From Kyotaro Horiguchi
Subject Re: Expansion of our checks for connection-loss errors
Date
Msg-id 20201009.100538.833421946389396462.horikyota.ntt@gmail.com
Whole thread Raw
In response to Expansion of our checks for connection-loss errors  (Tom Lane <tgl@sss.pgh.pa.us>)
Responses Re: Expansion of our checks for connection-loss errors
List pgsql-hackers
At Thu, 08 Oct 2020 15:15:54 -0400, Tom Lane <tgl@sss.pgh.pa.us> wrote in 
> Over in the thread at [1], we've tentatively determined that the
> reason buildfarm member lorikeet is currently failing is that its
> network stack returns ECONNABORTED for (some?) connection failures,
> whereas our code is only expecting ECONNRESET.  Fujii Masao therefore
> proposes that we treat ECONNABORTED the same as ECONNRESET.  I think
> this is a good idea, but after a bit of research I feel it does not
> go far enough.  I find these POSIX-standard errnos that also seem
> likely candidates to be returned for a hard loss of connection:
> 
>     ECONNABORTED
>     EHOSTUNREACH
>     ENETDOWN
>     ENETUNREACH
> 
> All of these have been in POSIX since SUSv2, so it seems unlikely
> that we need to #ifdef any of them.  (It is in any case pretty silly
> that we have #ifdefs around a very small minority of our references
> to ECONNRESET :-(.)
> 
> There are some other related errnos, such as ECONNREFUSED, that
> don't seem like they'd be returned for a failure of a pre-existing
> connection, so we don't need to include them in such tests.
> 
> Accordingly, I propose the attached patch (an expansion of
> Fujii-san's) that causes us to test for all five errnos anyplace
> we had been checking for ECONNRESET.  I felt that this was getting to
> the point where we'd better centralize the knowledge of what to check,
> so the patch does that, via an inline function and an admittedly hacky
> macro.  I also upgraded some places such as strerror.c to have full
> support for these symbols.
> 
> All of the machines I have (even as far back as HPUX 10.20) also
> define ENETRESET and EHOSTDOWN.  However, those symbols do not appear
> in SUSv2.  ENETRESET was added at some later point, but EHOSTDOWN is
> still not in POSIX.  For the moment I've left these second-tier
> symbols out of the patch, but there's a case for adding them.  I'm
> not sure whether there'd be any point in trying to #ifdef them.
> 
> BTW, I took out the conditional defines of some of these errnos in
> libpq's win32.h; AFAICS that's been dead code ever since we added
> #define's for them to win32_port.h.  Am I missing something?
> 
> This seems like a bug fix to me, so I'm inclined to back-patch.
> 
>             regards, tom lane
> 
> [1] https://www.postgresql.org/message-id/flat/E1kPc9v-0005L4-2l%40gemulon.postgresql.org

+1 for the direction.

In terms of connection errors, connect(2) and bind(2) can return
EADDRNOTAVAIL. bind(2) and listen(2) can return EADDRINUSE. FWIW I
recetnly saw pgbench getting EADDRNOTAVAIL. (They have mapping from
respective WSA errors in TranslateSocketError())
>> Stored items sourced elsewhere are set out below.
Relaxed structures: MgCu4Sn

Hydrostatic pressure was applied to MgCu4Sn. The atoms and the lattice relaxed at each pressure.

MgCu4Sn (F-43m), at 4 GPa, relaxed in PBE (GPAW):
{"group": "F-43m", "cell": {"a": 7.009}, "sites": [["Cu", "16e", 0.1245, 0.1245, 0.3755], ["Mg", "4d", 0.25, 0.25, 0.75], ["Sn", "4a", 0, 0, 0]]}

MgCu4Sn (F-43m), at 8 GPa, relaxed in PBE (GPAW):
{"group": "F-43m", "cell": {"a": 6.936}, "sites": [["Cu", "16e", 0.1245, 0.1245, 0.6245], ["Mg", "4c", 0.25, 0.25, 0.25], ["Sn", "4a", 0, 0, 0]]}

MgCu4Sn (F-43m), at 16 GPa, relaxed in PBE (GPAW):
{"group": "F-43m", "cell": {"a": 6.818}, "sites": [["Cu", "16e", 0.1246, 0.1246, 0.6246], ["Mg", "4c", 0.25, 0.25, 0.25], ["Sn", "4a", 0, 0, 0]]}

I'm not sure how we should treat EMFILE/ENFILE/ENOBUFS/ENOMEM from
accept(2). (select(2) can return ENOMEM.)

I'd make errno_is_connection_loss use ALL_CONNECTION_LOSS_ERRNOS to
avoid duplication definition of the errno list.

-    if (ret < 0 && WSAGetLastError() == WSAECONNRESET)
+    if (ret < 0 && errno_is_connection_loss(WSAGetLastError()))

Don't we need to use TranslateSocketError() before?

+        /* We might get ECONNRESET etc here if using TCP and backend died */
+        if (errno_is_connection_loss(SOCK_ERRNO))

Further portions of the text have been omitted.